To get tires, I went to my local hobby store. Unfortunately, they didn’t have much that fit. There were some RC4WD “Goodyear” branded 1.55” tires, which went on the rear, but they wouldn’t clear the bumper in front. They fit a little bit loosely, so I may have to use glue.
After asking my friend Albert, who does a lot more RC stuff, he pointed out that the front tires in the promotional shots for the Tandy Beetle look exactly the same as the ones on a Tamiya Sand Scorcher. Then he gave me the part number. I took that part number to the other hobby store in town, and after some rummaging through the bins, they turned up a bag of new-production Sand Scorcher front tires.
Those tires fit perfectly (although it was a finger-pinching activity, involving lots of dish soap, to get them on.) Thanks, Albert!
The part number of these front tires is Tamiya 9805033, marked as “for 58016,” which is the Tamiya part number for the original and reissued Sand Scorcher. I suspect the rears are supposed to be Tamiya 9805081, the original rears for a Sand Scorcher, but I’ve already got these rears, so I’ll run them until something horrible happens. It seems like Hornet tires would also work; it would be fun to try some of those oh-so-80s spiky rear tires, which are also back in production (the adjacent part number, Tamiya 9805034.)
Springs
I couldn’t figure out why the rear springs were missing, until I tried to put new ones on. Turns out that the rear “suspension,” which consists of a plastic sleeve and pin that slide into each other, droops significantly once you remove the trailing arms. It took a little bit of finagling and swearing until I got them in, but the springs fit surprisingly well.
Which springs, you ask? Hardware store ones. I took a quick measurement with a digital caliper to figure out the minimum inner diameter of the spring seat, and then went to Canadian Tire. On the shelves was this Hillman 851618 compression spring, which was about a buck seventy-five a spring.
These springs may not exactly be the right stiffness or length, but they definitely seem to work. And that’s good enough for now.

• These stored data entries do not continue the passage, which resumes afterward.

Cubic MgSeO from first principles

This crystal was built from MgO2 (Pa-3) by replacing 50% of the O by Se in an ordered pattern.

How was it computed?
The geometry is from r2SCAN (VASP, 520 eV cutoff) under symmetry constraints. Single-point runs followed with the hybrid HSE06 (VASP). Values from PBEsol (VASP) follow a separate relaxation.

Computing times, on virtual CPUs of a shared Intel Xeon server
Method | k-points | One run
r2SCAN (VASP) | 5×5×5 | 2 min on 1 CPU
PBEsol (VASP) | 5×5×5 | 76 s on 1 CPU
MS2 (VASP) | 5×5×5 | 3.6 min on 1 CPU
MGGAC (VASP) | 5×5×5 | 3.2 min on 1 CPU
PBE0-1/3 (VASP) | 3×3×3 | 3.7 min on 2 CPUs
HSE06 (VASP) | 3×3×3 | 4.2 min on 2 CPUs
One run is the wall time to compute the 12-atom cell from scratch, at fixed geometry with those k-points, plus any analysis of its bands, orbitals and charges, which differs between methods.

The thermal expansion is from quasi-harmonic theory to first order, for the perfect crystal. Against 74 measured crystals, r2SCAN's mean coefficient was typically 10% off, and one time in ten 30% or more. PBEsol's was no worse, at 9% and 21%. The phonons were computed in supercells, with k-meshes of their own. The learned potential's expansion is only a rough guide: typically 10% off PBEsol's, and at times a third or more.

Where are the atoms?
Cubic, P213 (No. 198), with a = 5.628 Å
Se 4a (0.400, 0.400, 0.400)
O 4a (0.094, 0.906, 0.406)
Mg 4a (0.055, 0.055, 0.055)

What is known of its stability?
At 0 K, r2SCAN finds no imaginary vibration at the zone centre.

What does the calculation predict?
Property | r2SCAN | HSE06 | PBEsol
Band gap (eV) | 1.76 | 2.52 | 1.30
Formation energy (eV/atom) | −1.441 | n/a | −1.347
Volume per atom (Å³) | 14.86 | n/a | 14.68
Mean linear thermal expansion coefficient at 300 K (10⁻⁶/K) | 12.8 | n/a | 12.6

In r2SCAN the gap is direct; the valence edge is mainly Se p; the conduction edge is mainly Se p and O p. PBE0-1/3 typically makes a semiconductor's gap 1.1 eV too wide. The hybrid PBE0-1/3 in the program VASP disagrees on the band gap, giving 3.89 eV.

Tetragonal KLiH2O2 from first principles

This crystal was built from NaLiH2O2 (P-4m2; itself made from LiOH by substitution) by replacing Na by K.

VASP relaxed the cell in PBE+D3(BJ), with PBE PAW potentials (H, Li_sv, O, K_sv), a 520 eV cutoff, Gaussian smearing of 0.1 eV. That geometry also served for the hybrid HSE06@PBE (GPAW) and r2SCAN+D4 (VASP).

Computing times, on virtual CPUs of a shared server
Method | k-points | One run
PBE+D3(BJ) (VASP) | 9×9×12 | not given
r2SCAN+D4 (VASP) | 9×9×12 | not given
HSE06@PBE (GPAW) | 5×5×7 | 3.7 min on 2 CPUs
One run is the wall time to compute the 6-atom cell from scratch, at fixed geometry with those k-points, plus any analysis of its bands, orbitals and charges, which differs between methods.

A machine-learned potential finds that this structure, once disturbed, distorts and gains at least 200 meV per atom.

The crystal is tetragonal (P-4m2). Its primitive cell in extended XYZ format, in Å:
6
Lattice="4.6899 0 0 0 4.6899 0 0 0 3.1497" pbc="T T T"
H 0 2.345 1.813
H 2.345 0 1.337
Li 0 0 0
O 0 2.345 0.838
O 2.345 0 2.311
K 2.345 2.345 0

Property | Method and value
Band gap (eV) | PBE+D3(BJ) gives 3.38, HSE06@PBE gives 5.10, r2SCAN+D4 gives 4.08
Formation energy (eV/atom) | PBE+D3(BJ) gives −1.288
Volume per atom (Å³) | PBE+D3(BJ) gives 11.55
Harmonic-mean electron mass (m_e) | PBE+D3(BJ) gives 0.540

In PBE+D3(BJ) the gap is direct; the valence edge is mainly O p; the conduction edge is mainly O s and Li s.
RuW3O8 (Immm)

This crystal was derived from RuO2 (P42/mnm) by replacing 75% of the Ru by W in an ordered pattern.

How was it computed?
We optimised the atoms and lattice with plane-wave r2SCAN, keeping the symmetry. For comparison we relaxed it with the hybrid HSE06, PBEsol and the machine-learned potential PET-OMAD-S.

Computing times, on virtual CPUs of a shared AMD EPYC server
Method | k-points | One run
r2SCAN | 7×7×7 | 82 s on 1 CPU
PBEsol | 7×7×7 | 51 s on 1 CPU
r2SCAN+D3(BJ) | 7×7×7 | 44 s on 1 CPU
HSE06 | 7×7×7 | 2.5 min on 8 CPUs
HISS | 7×7×7 | 71 s on 8 CPUs
PET-OMAD-S | n/a | under 1 s on 1 CPU
PBEsol+DMFT (w2dynamics) | 8×8×8 | not given
One run is the wall time to compute the 12-atom cell from scratch, at fixed geometry with those k-points, plus any analysis of its bands, orbitals and charges, which differs between methods. DMFT's k-points and times are for primitive cells, which can have fewer atoms, and one run covers its bands and all the iterations of its loop.

The cell's proportions changed by 22% as it relaxed. HSE06 tends to make a metal's bands too wide and its moments too large, so a GGA is often nearer to measurement. The density of states is a broadened average over interpolated bands, and can be 20% or more from the value at the Fermi level itself.

Where are the atoms?
data_RuW3O8
_symmetry_space_group_name_H-M 'Immm'
_symmetry_Int_Tables_number 71
_cell_length_a 5.589
_cell_length_b 6.855
_cell_length_c 6.894
_cell_angle_alpha 90
_cell_angle_beta 90
_cell_angle_gamma 90
loop_
_atom_site_label
_atom_site_fract_x
_atom_site_fract_y
_atom_site_fract_z
O1 0.265 0.2866 0
O2 0 0 0.2053
O3 0.5 0 0.2187
W1 0.275 0 0
W2 0 0 0.5
Ru1 0 0.5 0

What does the calculation predict?
Property | r2SCAN | HSE06 | PBEsol | PET-OMAD-S
Formation energy (eV/atom) | −1.890 | −1.695 | −1.806 | n/a
Volume per atom (Å³) | 11.01 | 10.94 | 10.88 | 10.92
Bulk modulus (GPa) | n/a | n/a | 285 | 268
Density of states within 0.4 eV of E_F (states/eV per atom) | 0.41 | 0.31 | 0.41 | n/a
Shear modulus (GPa) | n/a | n/a | 122 | 103
Debye temperature from elasticity (K) | n/a | n/a | 527 | 486

It has no band gap in r2SCAN, and the states at the Fermi level are mainly W d. It has none in HSE06 either. Dynamical mean-field theory (PBEsol+DMFT in w2dynamics; U = 4.8 eV and J = 0.62 eV on Ru d; a static U of 8 eV on O p) describes the paramagnet at 600 K. Such results depend on U and J, and some true Mott insulators stay metals. The paramagnet is a Fermi liquid. It has a mass enhancement of 1.0 and no large unscreened d moment.

What is known of its stability?
At 0 K, r2SCAN finds it unstable, with imaginary vibration at the zone centre (down to 98i cm⁻¹).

I did a quick dry fit of the body, and even with the rear fake engine not installed, the thing looks pretty good.
Next steps
My next task is to remove all the original Tandy/Atcomi electronics from this machine. If everything goes well, I’ll also be able to reverse-engineer the original board and post a schematic – it looks very simple and appears to all be based on an off-the-shelf (and still available!) “RC car” LSI chip from the period.
The end goal is to try and run the original motor off of a newer Quicrun 1060 brushed ESC. I was hoping to use a Traxxas “hump pack” from the Stampede 2WD, but it looks like I don’t quite have enough wheelbase to make that happen, so I’ll have to find another smaller pack. My fear is that the increased beef of the new electronics will shred the two-speed rear end instantly, but there’s only one way to find out.
Whether or not this project ever made financial sense is sort of irrelevant. Everyone who tells you not to spend money on toy-grade R/C is one hundred percent correct, but at the same time, it’s hard to deny that this bootleg Beetle is pretty damn cool.